My specific office is usually shielded from the micromanaging because we have consistently good results and our manager doesn’t bother us with requests about tracking and plans when those demands comes down the ladder. She was gone for two weeks recently and my manager stepped into that role to cover. She barely made it through. And I barely made it through having to hear about it.

As I tried to come up with something to write about today, I scrolled through old posts like I normally do when looking for inspiration. I saw my 6 Month Tracker Post and thought I should do an update. I immediately realized I had decided a couple of months ago that I am not going to continue with that kind of productivity recording come 2018 (I will write a wrap up post). Then I thought, yeesh, I track myself in a lot of odd ways.

Of course, this led me to the big thought: Am I micromanaging myself?

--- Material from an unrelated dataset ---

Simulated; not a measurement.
{"formula": "Ca11Al14O32", "space_group": "C2", "property": "doping limits", "method": {"name": "r²SCAN supercells of the charged native defects, at one k-point, corrected for their size, and set against HSE06's band edges", "program": "VASP 6.6.1, with our DFT code for the band edges and the permittivity, and pydefect 0.10.1 for the correction", "known_error": "Where two crystals' limits differed by 0.75 eV or more, the one with the lower value had reached the higher measured carrier density in 26 of 26 p-type pairs, mostly against three oxides, and 36 of 47 n-type ones, and in wide gaps the limits can be too hopeful by 0.7 eV or more."}, "notes": ["A limit is the Fermi level at which the first of these native defects costs nothing, and says nothing of whether a dopant dissolves or is shallow.", "The remaining notes are on the crystal's structure and ground state.", "The gap in r²SCAN is typically 20 to 30% too narrow, by our tests."], "caution": "Some of these results are doubtful; see the notes after them.", "values": {"host_band_gap_eV": 4.9, "p_type_limit_above_valence_band_eV": 2.48, "n_type_limit_below_conduction_band_eV": -0.97, "growth_for_these_limits": "the best for each doping", "are_only_lower_bounds": true}, "structure": {"cell": {"a": 16.972, "b": 11.986, "c": 11.945, "beta": 134.74}, "sites": [["Ca", "2a", 0, 0, 0], ["Ca", "2a", 0, 0.4742, 0], ["Ca", "2b", 0, 0.7275, 0.5], ["Ca", "4c", 0.1124, 0.8637, 0.8609], ["Ca", "4c", 0.1338, 0.3558, 0.3882], ["Ca", "4c", 0.2477, 0.1111, 0.6321], ["Ca", "4c", 0.2499, 0.6098, 0.8871], ["Al", "2a", 0, 0.7359, 0], ["Al", "2b", 0, 0.9886, 0.5], ["Al", "4c", 0.017, 0.5936, 0.2498], ["Al", "4c", 0.0176, 0.1269, 0.2868], ["Al", "4c", 0.1255, 0.3592, 0.8735], ["Al", "4c", 0.2263, 0.8772, 0.2124], ["Al", "4c", 0.2325, 0.8434, 0.7496], ["Al", "4c", 0.2492, 0.6098, 0.6251], ["O", "4c", 0.0325, 0.2602, 0.7382], ["O", "4c", 0.0434, 0.4652, 0.8492], ["O", "4c", 0.0556, 0.6449, 0.1548], ["O", "4c", 0.0622, 0.0582, 0.4525], ["O", "4c", 0.0644, 0.6787, 0.748], ["O", "4c", 0.0683, 0.0458, 0.8844], ["O", "4c", 0.0948, 0.8274, 0.034], ["O", "4c", 0.1008, 0.8968, 0.6555], ["O", "4c", 0.1475, 0.5534, 0.436], ["O", "4c", 0.1497, 0.1633, 0.3613], ["O", "4c", 0.1805, 0.4235, 0.2456], ["O", "4c", 0.1918, 0.0145, 0.2232], ["O", "4c", 0.1926, 0.7106, 0.6571], ["O", "4c", 0.2148, 0.4128, 0.8607], ["O", "4c", 0.2174, 0.3052, 0.0659], ["O", "4c", 0.2189, 0.2957, 0.6302]], "relaxed_in": "r²SCAN", "starting_structure": "a calculated one from the Materials Project"}, "ground_state": {"method": "r²SCAN", "program": "our DFT code", "energy_above_hull_meV_per_atom": 14, "magnetic_order": "none"}, "notes_on_the_results": {"notes": ["The limits are from vacancies of Ca, Al and O; interstitial Ca, Al and O; the antisites O on Ca, O on Al, Ca on O, Al on O, Al on Ca and Ca on Al. Of the sites of Ca, Al and O, only three each were calculated. Net charges are in brackets, with any spin. With its electrons paired, each is taken at its usual charges, or, if it has none, at growing charges of both signs, up to one that is too great for it, and beyond 4 only as far as its ions' full charges lead. Unpaired electrons are tried where one of those states has a level for them. A listed state needn't be the defect's stable one anywhere in the gap, and at a high charge may include carriers that the host traps beside it. The supercell has 57 atoms, and its images lie 10.4 Å apart. There, at one mean-value k-point, away from Γ, VASP relaxed 139 defect structures with PBEsol, and then, with r²SCAN, each defect's best at each charge that it held. A relaxation stops, often at its first step in the second functional, once it is predicted to gain under 4 meV more in the first or 8 meV in the second, and that gain is counted. One that runs out of steps may have up to 50 meV left. The size correction (after Kumagai and Oba) uses a static permittivity of 5.8 to 6.3 by axis.", "Aligned by the mean electrostatic potential, HSE06's valence-band top lies 0.75 eV below r²SCAN's, and its conduction-band bottom 0.33 eV above r²SCAN's, whose gap is 3.82 eV with the supercell's settings. The chemical potentials are bounded by the crystal's competing phases, calculated in our DFT code with r²SCAN at 0 K, and by O₂ at 1000 K and 1 bar, with free energies from CODATA and the NIST-JANAF tables. Any lower form of its own formula is ignored. These energies put the crystal 14 meV per atom above its competing phases of other formulas, which is within the functional's error, so it is taken as level with them, which narrows the chemical potentials' range or fixes them.", "p-type limit: 2.48 eV, counted from the valence-band top into the gap. With the Fermi level there, interstitial Ca (2+) costs nothing. This is with chemical potentials, counted from the elements at 0 K, of −5.39 eV for Ca, −6.75 eV for Al and −1.10 eV for O, in equilibrium with O₂ gas at 1000 K and 1 bar, solid Ca₅Al₆O₁₄ from the Materials Project and solid CaAl₂O₄ from the Materials Project.", "In that growth, with the Fermi level at the valence-band top, the formation energies, in the order in which the donors would pin it, are −4.96 eV for interstitial Ca (2+), −2.95 eV for interstitial Al (3+), −2.68 eV for Ca on O (4+), −1.80 eV for Ca on O (3+, spin 1/2), −0.86 eV for the O vacancy (2+), −0.46 eV for Al on O (5+), −0.03 eV for Ca on O (2+), 0.06 eV for Al on Ca (+), 0.44 eV for Al on O (4+, spin 1/2), 1.58 eV for Al on O (3+), 4.82 eV for Al on O (2+, spin 1/2), 5.43 eV for O on Al (2+, spin 1/2), 5.96 eV for O on Ca (2+), 5.52 eV for O on Al (+, spin 1) and 8.49 eV for Al on O (+). For a lower form of O on Ca (2+) and O on Ca (+) there is only a rough estimate from PBEsol, by which each would pin the Fermi level later. Interstitial Ca (2+) has 6 O at 2.37 to 2.49 Å.", "n-type limit: −0.97 eV, counted from the conduction-band bottom into the gap, and so inside the band. Only with the Fermi level there would the Ca vacancy (2−) cost nothing. This is with chemical potentials, counted from the elements at 0 K, of −0.94 eV for Ca, −0.07 eV for Al and −5.55 eV for O, in equilibrium with solid Ca₅Al₆O₁₄ from the Materials Project, solid CaAl₂O₄ from the Materials Project, solid CaAl₂ from the Materials Project and solid Ca₆Al₇O₁₆ from the Materials Project.", "In that growth, with the Fermi level at the conduction-band bottom, the formation energies, in the order in which the acceptors would pin it, are 1.93 eV for the Ca vacancy (2−), 1.97 eV for interstitial O (2−), 6.09 eV for O on Ca (4−), 6.58 eV for the Al vacancy (3−), 4.40 eV for Al on O (2−, spin 1/2), 11.40 eV for O on Al (5−), 7.06 eV for O on Ca (3−, spin 1/2), 2.56 eV for Ca on Al (−), 2.60 eV for Al on O (−), 11.80 eV for O on Al (4−, spin 1/2), 3.61 eV for interstitial O (−, spin 1/2), 11.56 eV for O on Al (3−), 7.72 eV for O on Ca (2−), 8.31 eV for the Al vacancy (2−, spin 1/2), 5.20 eV for the Ca vacancy (−, spin 1/2), 13.20 eV for O on Al (2−, spin 1/2), 10.82 eV for O on Ca (−, spin 1/2) and 15.72 eV for O on Al (−). Where a defect costs more at a greater charge, by these energies it never takes that charge with the Fermi level in the gap. For a lower form of the Al vacancy (3−) and a lower form of O on Al (5−) there is only a rough estimate from PBEsol, by which each would pin the Fermi level later. Around the Ca vacancy (2−), its 6 nearest O (at first 2.35 to 2.47 Å away) move by 0.1 to 0.6 Å outwards.", "HSE06 often falls short in a gap this wide. DD-RSH-CAM, a hybrid whose exact exchange follows the crystal's screening in r²SCAN, puts the band edges 7.4 eV apart, by our DFT code and without spin–orbit coupling. In oxides that is often 0.5 eV or more too wide. With its edges in place of HSE06's, the same defects would give a p-type limit of 4.28 eV and an n-type limit of −0.28 eV. That can't be trusted across so large a difference, but the limits from HSE06 are probably too hopeful.", "O on Ca (4+), O on Ca (3+) and O on Al (3+) are left out, since each doesn't hold that charge here, and takes electrons from the valence band or from distant atoms. Ca on O (2−), Ca on O (−) and Al on O (3−) are left out, since each doesn't hold that charge here, and gives electrons to the conduction band or to distant atoms. Whether a defect holds a charge was tested only in PBEsol or r²SCAN, so a state that is left out might be held with the Fermi level between r²SCAN's band edge and HSE06's. The n-type limit lies beyond r²SCAN's own band edge, so such a state could pin the Fermi level sooner. A hole or an electron in a wide orbital that is made of a band's own states is taken to move with that band's edge from r²SCAN to HSE06. The formation energies above include that change, which is 0.98 eV for Al on O (2−, spin 1/2). Far inside a band, a charge state that wasn't calculated can form first. So may one that the defect doesn't hold at the band's edge. Such a limit can therefore be too hopeful, by up to about 1 eV."]}, "run_times": {"this_property": ["Our DFT code, r²SCAN single point (57 atoms, 16 k-points): 16 s on 16 vCPUs (AMD EPYC).", "Our DFT code, HSE06 single point (57 atoms, 2×2×2 k-mesh): 3.5 min on 32 vCPUs (AMD EPYC).", "Our DFT code, r²SCAN single point with band energies (57 atoms, 3×3×3 k-mesh, bands at 4 k-points): 28 s on 16 vCPUs (AMD EPYC).", "Our DFT code, r²SCAN DFPT Γ-point phonons, permittivity and Born charges with their ground state (57 atoms, 16 k-points, further k-points of its own for the field's response): 6.4 min on 16 vCPUs (AMD EPYC).", "pydefect, finite-size charge corrections, 175 runs: 1 to 3 s each on 4 vCPUs, summing to 5.9 min.", "Our DFT code, r²SCAN DFPT permittivity and Born charges with their ground state (57 atoms, 16 k-points, further k-points of its own for the field's response): 50 s on 16 vCPUs (AMD EPYC).", "Our DFT code, RPA@r²SCAN dielectric matrix at one q-point with its ground state (57 atoms, 1 k-point, 3,600 empty bands, 100 eV screening cutoff): 3.3 min on 16 vCPUs (AMD EPYC).", "Our DFT code, DD-RSH-CAM single point (57 atoms, 2×2×2 k-mesh): 6.7 min on 32 vCPUs (AMD EPYC).", "Its runs, timed or not, include those on the perfect crystal, and any on an element, but not those behind its hull of competing phases."]}}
"spin_orbit_coupling_included": true, "bare_ionisation_energy_eV": 5.98, "bare_electron_affinity_eV": 4.78}, "film": {"formula": "PbZrO3", "space_group": "Pbam", "lattice_lengths_A": [5.88, 11.804, 8.193], "face": "(011)", "cells_in_the_ending": 1, "outer_planes_before_relaxing": "O, O at 0.4 Å, Pb₂Zr₂O at 1.1 Å, O at 1.4 Å (the cut goes through a plane of O₂, and leaves it partly filled, with O)", "on_the_relaxed_bare_face": "each element's outermost atom lies at a depth of 0.0 Å for O, 0.8 Å for Pb and 1.5 Å for Zr", "note": "The lattice lengths are the unstrained crystal's, and the bare levels the strained film's.", "hse06_gap_eV": 3.53, "r2scan_rvv10_gap_without_spin_orbit_coupling_eV": 3.12, "spin_orbit_coupling_included": true, "bare_ionisation_energy_eV": 6.77, "bare_electron_affinity_eV": 3.24}, "fit": "1 cell of PbZrO₃(011) on 8 of PtS₂(0001), with [100] along [1-100], in 87.6 Å² and 240 atoms; the film is strained by +4.7% and −1.0% in the plane and −0.8% along its normal", "values": {"valence_offset_eV": -1.1, "conduction_offset_eV": 1.23, "work_of_separation_J_per_m2": 0.32, "shortest_distance_across_A": 2.55, "interface_dipole_eV": -0.31, "alignment": "straddling (type I), with the lower conduction edge in PtS₂ and the higher valence edge in PtS₂"}, "standard_errors": {}, "definitions": {"valence_offset_eV": "The film's valence edge less the substrate's.", "conduction_offset_eV": "The film's conduction edge less the substrate's.", "work_of_separation_J_per_m2": "The energy to part the interface into two relaxed slabs, with the film still strained.", "shortest_distance_across_A": "The shortest distance between an atom of the substrate and one of the film.", "interface_dipole_eV": "How far joining raises the film's levels against the substrate's, from where a common vacuum level puts them."}, "search": ["the learned potential PET-MAD, with D3's dispersion, relaxed 32 placings, and has a work of separation of 0.35 J/m² for this one", "PtS₂ ends, before relaxing and in one cell of its face, in S, Pt at 1.2 Å, S at 2.5 Å", "PbZrO₃ ends, before relaxing and in one cell of its face, in O, O at 0.4 Å, Pb₂Zr₂O at 1.1 Å, O at 1.4 Å (the cut goes through a plane of O₂, and leaves it partly filled, with O)"], "other_endings": [], "bonding": "shortest distance across 2.55 Å (O–S, the film's atom first); contacts within 1.17 times their covalent radii and 0.7 Å of both atoms' shortest: none", "structure": {"cell_A": [[0.0, 6.159, 0.0], [-14.224, 0.0, 0.0], [0.0, 0.0, 60.48]], "symbols": "S Pt S S Pt S S Pt S S Pt S S Pt S S Pt S S Pt S S Pt S S Pt S S Pt S S Pt S S Pt S S Pt S S Pt S S Pt S S Pt S S Pt S S Pt S S Pt S S Pt S S Pt S S Pt S S Pt S S Pt S S Pt S S Pt S S Pt S S Pt S S Pt S S Pt S S Pt S S Pt S S Pt S S Pt S S Pt S S Pt S S Pt S S Pt S S Pt S S Pt S O O O Pb Zr Zr Pb O O O O O O Pb Zr Zr Pb O O O O O O Pb Zr Zr Pb O O O O O O Pb Zr Zr Pb O O O O O O Pb Zr Zr Pb O O O O O O Pb Zr Zr Pb O O O O O O Pb Zr Zr Pb O O O O O O Pb Zr Zr Pb O O O O O O Pb Zr Zr Pb O O O O O O Pb Zr Zr Pb O O O O O O Pb Zr Zr Pb O O O O O O Pb Zr Zr Pb O O O", "substrate_atoms": 120, "positions_from_the_learned_potential_A": [[-8.89, 1.02, 7.7], [-10.67, 6.15, 8.94], [-10.67, 2.05, 10.15], [-8.89, 1.03, 12.79], [-10.67, -0.0, 14.01], [-10.67, 2.05, 15.24], [-8.89, 1.03, 17.88], [-10.67, -0.0, 19.11], [-10.67, 2.05, 20.33], [-8.89, 1.03, 22.97], [-10.67, -0.0, 24.2], [-10.67, 2.05, 25.42], [-8.9, 1.03, 28.15], [-10.68, 0.01, 29.39], [-10.68, 2.09, 30.66], [-10.67, 4.1, 7.7], [-12.45, 3.07, 8.94], [-12.45, 5.13, 10.15], [-10.67, 4.11, 12.79], [-12.45, 3.08, 14.01], [-12.45, 5.13, 15.24], [-10.67, 4.11, 17.88], [-12.45, 3.08, 19.11], [-12.45, 5.13, 20.33], [-10.67, 4.11, 22.97], [-12.45, 3.08, 24.2], [-12.45, 5.13, 25.42], [-10.68, 4.13, 28.15], [-12.45, 3.09, 29.36], [-12.47, 5.14, 30.61], [-5.34, 1.02, 7.7], [-7.12, 6.15, 8.94], [-7.12, 2.05, 10.15], [-5.33, 1.03, 12.79], [-7.11, -0.0, 14.01], [-7.11, 2.05, 15.24], [-5.33, 1.03, 17.88], [-7.11, -0.0, 19.11], [-7.11, 2.05, 20.33], [-5.33, 1.03, 22.97], [-7.11, -0.0, 24.2], [-7.11, 2.05, 25.42], [-5.31, 1.0, 28.1], [-7.11, 6.15, 29.33], [-7.08, 2.06, 30.56], [-7.12, 4.1, 7.7], [-8.89, 3.07, 8.94], [-8.89, 5.13, 10.15], [-7.11, 4.11, 12.79], [-8.89, 3.08, 14.01], [-8.89, 5.13, 15.24], [-7.11, 4.11, 17.88], [-8.89, 3.08, 19.11], [-8.89, 5.13, 20.33], [-7.11, 4.11, 22.97], [-8.89, 3.08, 24.2], [-8.89, 5.13, 25.42], [-7.14, 4.11, 28.09], [-8.89, 3.09, 29.35], [-8.86, 5.16, 30.49], [-1.78, 1.02, 7.7], [-3.56, 6.15, 8.94], [-3.56, 2.05, 10.15], [-1.78, 1.03, 12.79], [-3.56, -0.0, 14.01], [-3.56, 2.05, 15.24], [-1.78, 1.03, 17.88], [-3.56, -0.0, 19.11], [-3.56, 2.05, 20.33], [-1.78, 1.03, 22.97], [-3.56, -0.0, 24.2], [-3.56, 2.05,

I have a tendency to let life take over and forget to do my tracking. Then I spend close to an hour sometimes playing catch up. That’s close to an hour I could spend writing. Or reading. Or getting better things done. I have somehow conflated tracking with productivity; I have turned the recording of productivity into actual productivity in my mind, and that is not the case.

For instance, if I am behind on my targets and goals and I start seeing those numbers regularly somehow I believe I will recognize that I’m failing and I’ll intuitively correct the problem. Instead of applying myself to writing I track how little writing I’m doing—like giving myself trouble will help me straighten up and fly right. Having seen this kind of treatment firsthand in my district I know the opposite is true. It sucks the fun and life out of everything. It destroys motivation. It wastes time.

I do like to track my output and the time I spend doing all the things I do in terms of writing. But I need to develop a system that doesn’t detract from the joy of writing. Because it should still be a joy regardless of how hard it can be. I used to record my word output in timed intervals. It was easy and let me be competitive with myself. It was fun. Why did I change that?